Check the patent text on a vendor database, given below, against these three statements. For each one, answer yes if it agrees with the text or no if it does not, and quote the deciding words exactly. (a) The database is set up so that data for newly identified vendors is rarely added. (b) The basic vendor data includes fax numbers. (c) The category mapping component represents a one-to-one relationship between vendors and categories.

Page extract:
Start of Block

The foregoing description, for purposes of explanation, used specific nomenclature to provide a thorough understanding of the invention. However, it will be apparent to one skilled in the art that the specific details are not required in order to practice the invention. In other instances, well-known components are shown in block diagram form in order to avoid unnecessary distraction from the underlying invention. Thus, the foregoing descriptions of specific embodiments of the present invention are presented for purposes of illustration and description; they are not intended to be exhaustive or to limit the invention to the precise forms disclosed, obviously many modifications and variations are possible in view of the above teachings. The embodiments were chosen and described in order to best explain the principles of the invention and its practical applications and to thereby enable others skilled in the art to best utilize the invention and various embodiments with various modifications as are suited to the particular use contemplated. It is intended that the scope of the invention be defined by the following claims and their equivalents:

Claims

Claims
1. A database, stored in a computer-readable format on a memory device, containing vendor data for a number of previously identified vendors, the database organized for frequent addition of vendor data for newly identified vendors and frequent updating of vendor data for previously identified vendors, the database comprising: a vendor data component that stores basic vendor data for previously identified vendors, including previously identified vendors' names, addresses, phone numbers, zip codes, email addresses, and fax numbers; a category mapping component that represents a many-to-many relationship between previously identified vendors and categories of products and services that can be offered by vendors; a vendor data merge information component that stores an indication of a data source and timestamp for basic vendor data contained in the vendor data component; and an indexing component that indexes the basic vendor data to allow for rapid identification of previously identified vendors that may be described by newly obtained vendor information.

End of Block

Data below:
Start of Block

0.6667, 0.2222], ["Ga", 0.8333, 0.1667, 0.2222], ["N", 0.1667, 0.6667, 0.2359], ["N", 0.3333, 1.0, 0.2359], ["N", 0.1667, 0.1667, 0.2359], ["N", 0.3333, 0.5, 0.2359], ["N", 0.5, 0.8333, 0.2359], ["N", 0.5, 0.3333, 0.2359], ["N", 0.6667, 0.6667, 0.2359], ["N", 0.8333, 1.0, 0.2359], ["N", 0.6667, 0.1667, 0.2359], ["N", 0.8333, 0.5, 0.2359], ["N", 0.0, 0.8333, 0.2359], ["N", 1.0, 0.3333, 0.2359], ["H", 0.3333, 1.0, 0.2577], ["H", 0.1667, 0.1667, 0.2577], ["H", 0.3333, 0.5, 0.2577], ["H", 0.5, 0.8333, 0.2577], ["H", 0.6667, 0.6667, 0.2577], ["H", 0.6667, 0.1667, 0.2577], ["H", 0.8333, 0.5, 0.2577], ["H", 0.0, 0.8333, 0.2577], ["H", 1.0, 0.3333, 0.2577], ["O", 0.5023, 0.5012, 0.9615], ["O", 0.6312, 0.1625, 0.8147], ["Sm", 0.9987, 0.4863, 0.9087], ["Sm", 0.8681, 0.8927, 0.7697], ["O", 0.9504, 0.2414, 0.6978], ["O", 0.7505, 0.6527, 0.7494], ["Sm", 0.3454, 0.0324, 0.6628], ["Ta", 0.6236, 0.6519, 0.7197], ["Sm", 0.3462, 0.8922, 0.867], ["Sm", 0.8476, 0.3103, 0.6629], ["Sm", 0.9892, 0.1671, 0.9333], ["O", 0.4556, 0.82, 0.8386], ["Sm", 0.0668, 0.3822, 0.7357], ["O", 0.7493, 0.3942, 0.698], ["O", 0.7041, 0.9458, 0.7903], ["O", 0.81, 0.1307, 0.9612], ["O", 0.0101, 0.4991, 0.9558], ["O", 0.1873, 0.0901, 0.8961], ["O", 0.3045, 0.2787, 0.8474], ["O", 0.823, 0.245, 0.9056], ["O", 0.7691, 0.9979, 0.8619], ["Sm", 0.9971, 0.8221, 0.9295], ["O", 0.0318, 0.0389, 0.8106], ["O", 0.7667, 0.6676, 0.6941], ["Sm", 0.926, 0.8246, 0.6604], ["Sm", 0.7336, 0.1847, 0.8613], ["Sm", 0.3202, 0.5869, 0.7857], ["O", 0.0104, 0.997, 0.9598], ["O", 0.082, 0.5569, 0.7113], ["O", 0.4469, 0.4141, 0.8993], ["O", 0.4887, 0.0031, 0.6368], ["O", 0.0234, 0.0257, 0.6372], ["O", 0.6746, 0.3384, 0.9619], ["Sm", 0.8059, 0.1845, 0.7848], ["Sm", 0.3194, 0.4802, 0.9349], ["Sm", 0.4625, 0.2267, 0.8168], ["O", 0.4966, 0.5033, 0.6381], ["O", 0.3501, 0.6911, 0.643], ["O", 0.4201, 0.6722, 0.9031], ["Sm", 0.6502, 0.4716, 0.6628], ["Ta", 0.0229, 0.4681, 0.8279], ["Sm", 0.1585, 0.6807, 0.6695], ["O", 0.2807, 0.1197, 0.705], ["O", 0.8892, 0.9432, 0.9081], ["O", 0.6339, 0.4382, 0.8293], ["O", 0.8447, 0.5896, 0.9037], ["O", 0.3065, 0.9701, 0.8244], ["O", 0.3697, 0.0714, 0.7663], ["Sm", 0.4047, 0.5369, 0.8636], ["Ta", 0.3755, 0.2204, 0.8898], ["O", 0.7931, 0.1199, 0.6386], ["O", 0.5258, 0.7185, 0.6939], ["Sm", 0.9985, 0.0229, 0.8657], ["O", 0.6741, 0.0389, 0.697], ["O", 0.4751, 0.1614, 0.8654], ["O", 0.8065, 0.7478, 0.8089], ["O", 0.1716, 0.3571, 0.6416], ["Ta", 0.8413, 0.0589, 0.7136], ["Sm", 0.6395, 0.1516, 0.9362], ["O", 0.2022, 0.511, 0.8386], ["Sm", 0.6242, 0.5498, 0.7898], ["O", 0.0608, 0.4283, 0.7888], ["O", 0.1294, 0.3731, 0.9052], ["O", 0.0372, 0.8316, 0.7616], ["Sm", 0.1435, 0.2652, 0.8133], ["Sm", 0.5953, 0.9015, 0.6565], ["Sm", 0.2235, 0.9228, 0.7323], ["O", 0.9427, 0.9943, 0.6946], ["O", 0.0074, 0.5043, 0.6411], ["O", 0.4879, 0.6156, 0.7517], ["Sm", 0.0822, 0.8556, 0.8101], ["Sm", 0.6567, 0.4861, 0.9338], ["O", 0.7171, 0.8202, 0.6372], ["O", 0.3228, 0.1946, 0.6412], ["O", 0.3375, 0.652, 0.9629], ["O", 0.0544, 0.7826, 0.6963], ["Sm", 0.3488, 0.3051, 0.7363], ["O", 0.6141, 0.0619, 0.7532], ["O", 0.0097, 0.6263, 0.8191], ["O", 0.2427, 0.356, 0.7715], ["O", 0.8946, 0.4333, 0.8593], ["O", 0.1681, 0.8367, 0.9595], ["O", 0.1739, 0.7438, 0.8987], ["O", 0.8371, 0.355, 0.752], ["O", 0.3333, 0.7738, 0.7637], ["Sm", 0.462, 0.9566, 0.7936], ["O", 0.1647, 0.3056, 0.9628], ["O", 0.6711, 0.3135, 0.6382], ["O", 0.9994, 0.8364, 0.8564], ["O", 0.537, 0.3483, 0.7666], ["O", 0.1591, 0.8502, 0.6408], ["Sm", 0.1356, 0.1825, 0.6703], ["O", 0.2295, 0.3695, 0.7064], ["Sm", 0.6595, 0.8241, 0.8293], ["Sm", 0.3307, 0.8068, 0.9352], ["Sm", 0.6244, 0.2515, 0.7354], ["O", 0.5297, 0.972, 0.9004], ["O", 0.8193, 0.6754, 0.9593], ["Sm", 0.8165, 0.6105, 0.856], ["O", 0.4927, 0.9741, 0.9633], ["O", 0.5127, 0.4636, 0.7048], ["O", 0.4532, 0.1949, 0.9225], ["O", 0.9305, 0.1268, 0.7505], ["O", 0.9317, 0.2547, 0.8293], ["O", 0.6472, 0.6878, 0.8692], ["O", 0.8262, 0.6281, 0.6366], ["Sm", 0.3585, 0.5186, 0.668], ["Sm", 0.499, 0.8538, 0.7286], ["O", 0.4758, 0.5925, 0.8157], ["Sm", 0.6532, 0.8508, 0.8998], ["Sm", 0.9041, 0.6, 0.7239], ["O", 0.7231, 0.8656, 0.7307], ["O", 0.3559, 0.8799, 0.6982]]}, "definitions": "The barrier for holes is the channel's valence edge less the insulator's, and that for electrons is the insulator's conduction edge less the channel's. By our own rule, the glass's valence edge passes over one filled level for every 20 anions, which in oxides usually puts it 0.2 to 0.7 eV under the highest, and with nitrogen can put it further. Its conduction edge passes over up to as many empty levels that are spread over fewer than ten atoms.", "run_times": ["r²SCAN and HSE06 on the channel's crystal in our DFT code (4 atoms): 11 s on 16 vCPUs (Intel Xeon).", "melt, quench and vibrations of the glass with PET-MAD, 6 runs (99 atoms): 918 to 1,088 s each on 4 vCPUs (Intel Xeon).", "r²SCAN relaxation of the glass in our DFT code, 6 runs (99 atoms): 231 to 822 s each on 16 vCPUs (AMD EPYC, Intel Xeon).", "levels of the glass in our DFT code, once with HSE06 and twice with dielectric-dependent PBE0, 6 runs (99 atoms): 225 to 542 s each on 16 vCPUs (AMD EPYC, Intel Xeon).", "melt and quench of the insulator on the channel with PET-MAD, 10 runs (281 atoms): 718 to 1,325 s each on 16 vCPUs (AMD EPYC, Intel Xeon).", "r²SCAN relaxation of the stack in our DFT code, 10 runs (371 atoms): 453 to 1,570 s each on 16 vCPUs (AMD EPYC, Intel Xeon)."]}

End of Block

Answer:
(a) No: "organized for frequent addition of vendor data for newly identified vendors"
(b) Yes: "including previously identified vendors' names, addresses, phone numbers, zip codes, email addresses, and fax numbers"
(c) No: "represents a many-to-many relationship between previously identified vendors and categories of products and services"